In this course, you will explore how comics become tool for civic engagement and craft your own research-based comic about a topic related to Atlanta’s underserved West Side (just 1.5 miles from campus).  The course will culminate in an exhibition designed to raise awareness about the issues and assets of this community.  We will be focusing on comics as a mode of inquiry and communication, so no artistic skill is required.  By the end of the course, you will be able to make thoughtful decisions about how to choose the right mode of communication–speaking, writing, or images– for a particular context.

Digital Authorship

[link to syllabus]

In the digital age, everyone is a writer: we tweet, email, post messages, pictures, and videos to Facebook, Instagram, Snapchat, and other social media sites, we create webpages or blogs or Tumblrs, and we respond to media via comments and like buttons.  How does this writing help form communities and how are those communities often in tension with one another?  What rhetorical moves do authors make on the Internet to capture audience attention?  What are some effective ways for you to break media bubbles and reach broad audiences?  In answering these questions, you will learn to be a critical consumer and powerful communicator in the digital world, which also exploring how, for better or for worse, the Internet calls into question notions of authority.

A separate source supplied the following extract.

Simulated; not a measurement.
{"material": "amorphous SiO₂/largely crystalline HfO₂ with an oxide layer of 50% Ge and 50% La", "family": "dipole layers between amorphous silica and largely crystalline hafnia", "design": {"dopant": "Ge", "codopant": "La", "share": 50}, "added_cations_1e14_per_cm2": {"Ge": 3.63, "La": 3.63}, "method": "Learned potentials made this structure. NEP89 quenched the two films, and PET-MAD relaxed them, and then, with every mass set to 25 u, melted the middle of the stack at 5000 K, held it at 3200 K for 4.5 ps, cooled it to 1400 K in 9 ps and then to 100 K, and relaxed it. r²SCAN at 500 eV (PAW, Γ point, dipole correction) then relaxed it for up to 12 steps, towards 0.12 eV/Å. Atoms tagged 0 stayed where the potentials put them, and those tagged 2 moved as one body. The undoped stacks' and crystalline oxides' values were calculated beforehand in the DFT code, with the same PAW files. A threshold shift is the vacuum step of a blank, which is the same stack with a layer of HfO₂, less this stack's.", "check_against_measurements": "This method missed its check: for six elements, differences between mean shifts were 0.32 V off, where 0.25 was allowed and predicting no change gives 0.44. That supports a large change's direction, and not its size. The other quantities are unchecked. No measured shift was compared for Ge.", "limits": "There is no silicon channel, gate metal or fixed charge, and the layer was put at the interface by hand. The potentials have no explicit long-range electrostatics. PET-MAD's energies favour large dipoles more than r²SCAN's do, so it probably exaggerates differences between layers. The slab's free faces can set its gap. The melt's height is fixed by an assumed volume for each oxide, which the added thickness mostly repeats.", "note": "This is one small glass. Its step scatters from glass to glass by 0.6 to 1.2 V, depending on the layer, so only the mean of many is a prediction. A state's shares are as the DFT code divides it among the atoms, and another division would give other shares.", "zero_of_the_shifts": "The blank only adds HfO₂ to HfO₂, which should shift nothing, yet its vacuum step lies 0.26 ± 0.05 V from that of the stack with no layer, for an unknown cause. So the zero of these shifts is unsure by about that much, and those from the blank were mostly more negative than the measured ones.", "threshold_shift_of_all_cells_V": {"mean": -0.325, "standard_error": 0.071, "cells": 128, "mean_from_the_stack_with_no_layer": -0.06}, "r2SCAN": {"vacuum_step_hafnia_less_silica_eV": -1.164, "slab_gap_eV": 3.825, "highest_filled_state_shares": {"Si": 0.0, "O": 0.94, "Hf": 0.05, "Ge": 0.0, "La": 0.0}, "lowest_empty_state_shares": {"Si": 0.06, "O": 0.57, "Hf": 0.04, "Ge": 0.16, "La": 0.17}, "threshold_shift_V": -0.62, "largest_force_left_eV_per_angstrom": 0.112, "dopants": {"Ge": {"effective_coordination_number": 3.97, "oxygen_bond_angstrom": 1.756, "share_of_its_oxygens_on_Si": 0.4, "share_of_its_oxygens_on_Hf": 0.47}, "La": {"effective_coordination_number": 4.7, "oxygen_bond_angstrom": 2.373, "share_of_its_oxygens_on_Si": 0.4, "share_of_its_oxygens_on_Hf": 0.47}}, "Si_O_Si_bridges": 42, "oxygens_on_one_Si": 12, "O_O_bonds": 0}, "structure_from_the_learned_potentials": {"cell_angstrom": [10.5, 10.5, 30.0], "elements": "Si Si Si O O Si O Si O O O O O Si O Si O Si O O O Si O O Si O O O O O Si Si Si O Si Si O Si O O O O Si O Si O O O O O Si Si O O O Si Si O O O Si O O Si O O O O O O O O O O Hf O Hf Hf Hf O O Hf O O O O O O Hf Hf O Hf Hf O O Hf Hf O O Hf Hf Hf O O O Hf O Hf O Hf Hf O O O O O Hf O O Hf O O O O O O O O O O Hf O O O O O Hf O O Hf O O O Hf O O Ge Ge O O O O La O O O O Ge Ge La O O La O O La", "tags": "0111111110000101010111011111001000110011111001111100000000010000100101112111222211211221122121221212212121112212111211221111212112112221212222211111111111111111111111", "positions_angstrom": [[6.223, 4.49, 6.819], [5.977, 4.527, 9.839], [8.229, 2.64, 10.902], [4.035, 0.399, 13.336], [6.655, 9.102, 10.763], [1.23, 5.83, 10.95], [0.882, 5.029, 9.62], [9.36, 7.34, 11.96], [2.238, 4.877, 11.794], [4.187, 0.811, 6.169], [7.568, 8.087, 6.27], [6.368, 3.982, 8.347], [7.666, 4.291, 6.071], [4.567, 6.659, 13.447], [9.73, 7.758, 7.752], [4.605, 1.47, 12.32], [4.166, 2.169, 8.363], [7.503, 2.134, 13.551], [9.373, 4.705, 8.006], [10.09, 2.651, 15.259], [4.52, 7.072, 17.041], [5.386, 5.988, 16.226], [4.89, 8.663, 6.624], [9.877, 9.928, 15.669], [8.424, 0.014, 15.407], [6.078, 6.094, 10.274], [6.092, 1.954, 12.816], [8.581, 2.695, 12.481], [3.679, 10.112, 8.462], [10.27, 10.38, 7.479], [7.254, 10.296, 9.74], [9.988, 9.17, 8.493], [6.169, 7.696, 7.079], [6.127, 0.39, 8.644], [6.846, 7.532, 10.201], [3.78, 4.292, 11.673], [9.416, 6.224, 5.722], [9.2, 7.764, 6.217], [9.557, 3.179, 10.168], [4.652, 5.424, 12.418], [4.543, 5.837, 14.852], [10.252, 8.594, 11.496], [1.24, 8.775, 10.732], [8.571, 9.499, 9.17], [10.389, 3.931, 9.018], [3.221, 7.503, 13.362], [7.838, 1.118, 10.493], [6.997, 3.666, 10.735], [1.885, 7.254, 10.673], [8.049, 0.682, 13.997], [9.216, 4.729, 6.376], [3.746, 9.859, 6.842], [6.428, 7.874, 8.703], [5.076, 3.48, 6.214], [2.205, 9.547, 6.302], [0.645, 10.102, 6.146], [0.906, 2.618, 6.476], [0.977, 9.071, 9.113], [0.717, 1.18, 5.674], [4.418, 4.184, 10.193], [3.995, 2.358, 6.743], [5.842, 6.102, 6.781], [2.51, 2.918, 6.35], [4.596, 0.791, 9.125], [4.62, 0.979, 10.736], [0.59, 2.769, 8.096], [10.373, 3.712, 5.8], [2.012, 9.763, 11.678], [10.183, 8.895, 5.451], [7.859, 0.991, 16.588], [3.626, 2.913, 18.456], [3.72, 2.85, 12.351], [9.792, 4.636, 22.727], [6.599, 3.54, 19.134], [8.026, 5.023, 19.05], [2.189, 3.917, 15.017], [1.043, 0.501, 23.02], [6.292, 8.409, 24.117], [2.788, 3.162, 24.119], [6.292, 9.883, 22.728], [4.546, 3.336, 20.699], [9.986, 1.971, 20.436], [6.291, 1.91, 22.534], [1.138, 0.68, 20.91], [4.536, 5.953, 20.85], [4.54, 1.866, 24.492], [1.042, 1.871, 24.492], [1.292, 3.152, 20.344], [3.679, 1.293, 17.116], [9.792, 3.164, 24.12], [2.793, 9.886, 22.734], [9.756, 7.426, 20.381], [6.289, 3.161, 24.119], [0.903, 5.986, 20.847], [1.042, 7.119, 24.493], [9.795, 8.414, 24.121], [6.096, 1.985, 20.435], [2.792, 1.913, 22.534], [4.576, 0.769, 20.9], [4.542, 0.499, 23.019], [4.539, 5.747, 23.013], [6.597, 2.621, 17.07], [6.295, 7.159, 22.53], [6.06, 1.211, 18.507], [8.038, 1.866, 24.49], [1.115, 9.896, 19.248], [7.968, 8.491, 20.388], [2.971, 1.975, 20.327], [8.043, 7.116, 24.486], [1.041, 5.752, 23.016], [6.082, 7.568, 20.428], [1.038, 4.313, 24.546], [5.102, 2.073, 16.018], [9.415, 3.702, 19.694], [1.259, 7.763, 15.342], [4.54, 4.307, 24.54], [0.859, 4.702, 19.168], [2.748, 5.585, 19.026], [9.798, 1.915, 22.536], [2.792, 8.411, 24.119], [2.689, 0.596, 18.827], [5.44, 4.608, 17.054], [8.213, 4.085, 17.118], [8.014, 1.115, 20.72], [8.04, 4.308, 24.542], [8.192, 5.942, 20.861], [9.794, 9.886, 22.732], [10.034, 8.686, 18.61], [9.785, 6.118, 18.668], [6.291, 4.633, 22.727], [2.794, 7.246, 20.421], [2.686, 8.417, 18.619], [4.543, 7.114, 24.486], [2.79, 7.163, 22.532], [9.802, 7.165, 22.533], [0.842, 3.758, 17.445], [8.04, 5.748, 23.015], [1.06, 8.49, 20.672], [2.789, 4.635, 22.731], [8.041, 0.497, 23.019], [4.544, 9.556, 24.544], [8.04, 9.558, 24.545], [1.044, 9.561, 24.549], [4.62, 4.684, 19.148], [6.908, 6.504, 15.701], [6.283, 6.117, 19.008], [4.282, 8.636, 17.812], [1.197, 2.897, 15.968], [2.009, 1.346, 16.04], [4.348, 8.435, 20.713], [9.782, 5.482, 15.171], [7.498, 3.222, 14.812], [9.926, 7.687, 16.436], [5.888, 7.625, 13.315], [8.693, 7.518, 13.456], [8.275, 7.046, 10.818], [4.016, 9.853, 16.604], [8.995, 3.993, 15.544], [7.212, 7.711, 14.424], [2.342, 9.677, 13.986], [5.831, 8.818, 18.644], [10.454, 6.071, 12.002], [1.574, 5.821, 14.22], [7.493, 9.078, 15.477], [10.078, 0.765, 18.882], [7.903, 10.112, 18.666]]}, "structure_after_r2SCAN": {"cell_angstrom": [10.5, 10.5, 30.0], "elements": "Si Si Si O O Si O Si O O O O O Si O Si O Si O O O Si O O Si O O O O O Si Si Si O Si Si O Si O O O O Si O Si O O O O O Si Si O O O Si Si O O O Si O O Si O O O O O O O O O O Hf O Hf Hf Hf O O Hf O O O O O O Hf Hf O Hf Hf O O Hf Hf O O Hf Hf Hf O O O Hf O Hf O Hf Hf O O O O O Hf O O Hf O O O O O O O O O O Hf O O O O O Hf O O Hf O O O Hf O O Ge Ge O O O O La O O O O Ge Ge La O O La O O La", "tags": "0111111110000101010111011111001000110011111001111100000000010000100101112111222211211221122121221212212121112212111211221111212112112221212222211111111111111111111111", "positions_angstrom": [[6.223, 4.49, 6.819], [6.012, 4.51, 9.851], [8.253, 2.615, 10.912], [4.039, 0.25, 13.33], [6.675, 9.078, 10.766], [1.324, 5.758, 10.888], [0.955, 4.995, 9.545], [9.418, 7.19, 11.907], [2.322, 4.781, 11.721], [4.187, 0.811, 6.169], [7.568, 8.087, 6.27], [6.368, 3.982, 8.347], [7.666, 4.291, 6.071], [4.698, 6.444, 13.505], [9.73, 7.758, 7.752], [4.642, 1.326, 12.341], [4.166, 2.169, 8.363], [7.587, 1.876, 13.55], [9.373, 4.705, 8.006], [10.322, 2.308, 15.235], [4.815, 6.663, 17.159], [5.643, 5.634, 16.239], [4.89, 8.663, 6.624], [10.115, 9.604, 15.454], [8.646, -0.286, 15.332], [6.054, 6.085, 10.268], [6.154, 1.738, 12.843], [8.612, 2.546, 12.487], [3.679, 10.112, 8.462], [10.27, 10.38, 7.479], [7.249, 10.284, 9.736], [9.988, 9.17, 8.493], [6.169, 7.696, 7.079], [6.127, 0.39, 8.644], [6.853, 7.512, 10.2], [3.853, 4.159, 11.66], [9.416, 6.224, 5.722], [9.2, 7.764, 6.217], [9.578, 3.197, 10.193], [4.745, 5.232, 12.449], [4.75, 5.592, 14.888], [10.288, 8.464, 11.459], [1.268, 8.699, 10.71], [8.571, 9.499, 9.17], [10.389, 3.931, 9.018], [3.348, 7.278, 13.424], [7.84, 1.117, 10.457], [7.046, 3.676, 10.765], [1.948, 7.195, 10.616], [8.168, 0.419, 13.955], [9.216, 4.729, 6.376], [3.746, 9.859, 6.842], [6.428, 7.874, 8.703], [5.076, 3.48, 6.214], [2.205, 9.547, 6.302], [0.645, 10.102, 6.146], [0.906, 2.618, 6.476], [0.977, 9.071, 9.113], [0.717, 1.18, 5.674], [4.468, 4.102, 10.178], [3.995, 2.358, 6.743], [5.842, 6.102, 6.781], [2.51, 2.918, 6.35], [4.596, 0.791, 9.125], [4.639, 0.903, 10.736], [0.59, 2.769, 8.096], [10.373, 3.712, 5.8], [2.031, 9.645, 11.702], [10.183, 8.895, 5.451], [8.178, 0.655, 16.577], [3.99, 2.489, 18.445], [3.785, 2.725, 12.346], [10.14, 4.191, 22.729], [6.914, 3.143, 19.158], [8.368, 4.596, 19.064], [2.364, 3.601, 14.912], [1.391, 0.056, 23.022], [6.64, 7.964, 24.119], [3.136, 2.717, 24.122], [6.64, 9.438, 22.73], [4.863, 2.912, 20.7], [10.332, 1.545, 20.44], [6.639, 1.465, 22.537], [1.481, 0.24, 20.916], [4.896, 5.52, 20.847], [4.888, 1.421, 24.494], [1.39, 1.426, 24.495], [1.632, 2.712, 20.312], [3.938, 0.907, 17.085], [10.14, 2.719, 24.122], [3.141, 9.441, 22.736], [10.092, 6.997, 20.382], [6.637, 2.716, 24.121], [1.238, 5.543, 20.851], [1.39, 6.674, 24.495], [10.143, 7.968, 24.124], [6.427, 1.577, 20.444], [3.14, 1.468, 22.536], [4.918, 0.343, 20.895], [4.89, 0.054, 23.021], [4.887, 5.302, 23.015], [6.876, 2.228, 17.081], [6.643, 6.714, 22.532], [6.412, 0.805, 18.53], [8.386, 1.421, 24.493], [1.445, 9.466, 19.263], [8.322, 8.07, 20.39], [3.312, 1.545, 20.324], [8.391, 6.671, 24.488], [1.389, 5.307, 23.019], [6.439, 7.137, 20.432], [1.386, 3.868, 24.548], [5.396, 1.655, 16.023], [9.753, 3.272, 19.704], [1.39, 7.408, 15.348], [4.888, 3.862, 24.543], [1.188, 4.28, 19.163], [3.073, 5.161, 19.04], [10.146, 1.47, 22.538], [3.14, 7.966, 24.122], [2.98, 0.202, 18.8], [5.732, 4.228, 17.023], [8.508, 3.69, 17.136], [8.357, 0.694, 20.719], [8.388, 3.863, 24.544], [8.529, 5.512, 20.874], [10.142, 9.44, 22.735], [10.362, 8.272, 18.593], [10.113, 5.697, 18.667], [6.639, 4.188, 22.73], [3.131, 6.816, 20.43], [3.027, 8.03, 18.664], [4.891, 6.669, 24.488], [3.138, 6.718, 22.535], [10.15, 6.72, 22.536], [1.186, 3.356, 17.424], [8.388, 5.303, 23.017], [1.385, 8.053, 20.684], [3.137, 4.19, 22.733], [8.39, 0.052, 23.022], [4.892, 9.111, 24.546], [8.388, 9.112, 24.547], [1.392, 9.116, 24.552], [4.954, 4.277, 19.142], [7.137, 6.205, 15.694], [6.644, 5.709, 18.996], [4.618, 8.262, 17.856], [1.448, 2.55, 15.903], [2.278, 1.001, 15.973], [4.696, 7.987, 20.727], [9.955, 5.144, 15.148], [7.671, 2.903, 14.861], [10.071, 7.357, 16.407], [6.019, 7.405, 13.345], [8.819, 7.271, 13.429], [8.282, 6.984, 10.793], [4.325, 9.467, 16.643], [9.211, 3.633, 15.53], [7.364, 7.439, 14.429], [2.374, 9.452, 13.993], [6.178, 8.417, 18.668], [10.524, 5.939, 11.909], [1.693, 5.513, 14.165], [7.705, 8.793, 15.486], [10.427, 0.355, 18.882], [8.237, 9.735, 18.676]]}, "run_times": ["melt and quench of 2 cells with the learned potential PET-MAD, 64 runs (166 atoms): 2,904 to 7,029 s each on 4 vCPUs (AMD EPYC, Intel Xeon).", "r²SCAN relaxation, 128 runs (166 atoms): 100 to 1,535 s each on 16 vCPUs (AMD EPYC, Intel Xeon).", "HSE06 single point, 4 runs (166 atoms): 404 to 807 s each on 16 vCPUs (AMD EPYC, Intel Xeon)."]}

Designed as a hybrid course combining face-to-face sessions with online interactions, this course asks you to analyze digital texts, engage with theories of digital authorship, and become a digital author yourself.  Assignments in the course build on one another.  The postings and subsequent conversations you have with your peers on course blogs will help you develop a research topic that your will pursue through the main assignment sequence composed of 1) a case study of a moment of tension between two digital communities, 2) a research project about an issue important to one of those communities, and 3) a website with accompanying social media campaign on a selected topic.  The last of these will be completed as a group project, where you will collaborate using digital tools.  Along the way, you will write, revise, and reflect, developing a portfolio for each assignment.

Public Memorial

[link to syllabus]

Because memorials generally employ multiple forms of communication in addressing their audiences, the theme of public memorial allows us to explore communication from a broad perspective.  We will address questions such as: What counts as a memorial?  What constitutes a public?  How do memorials address the public?  What are the most effective strategies for addressing a broad audience?  and How do memorials combine different forms to communicate their messages?  In exploring the answers to these questions, we will examine many kinds of memorials from local Madison memorials to the Holocaust Museum in Israel to the 9/11 memorial towers in NYC.  We will consider some of the conversations surrounding both the Vietnam Memorial and the 9/11 memorial, and we will hold our own debate concerning a memorial design.  The culminating project for the semester will be to design and pitch your own memorial.  Over the course of the semester, we will pay close attention to the rhetorical nature of genres, and specifically writing, relevant to the idea of public memorial.  Such attention will help us recognize the social dimensions and public consequences of literacy, particularly writing.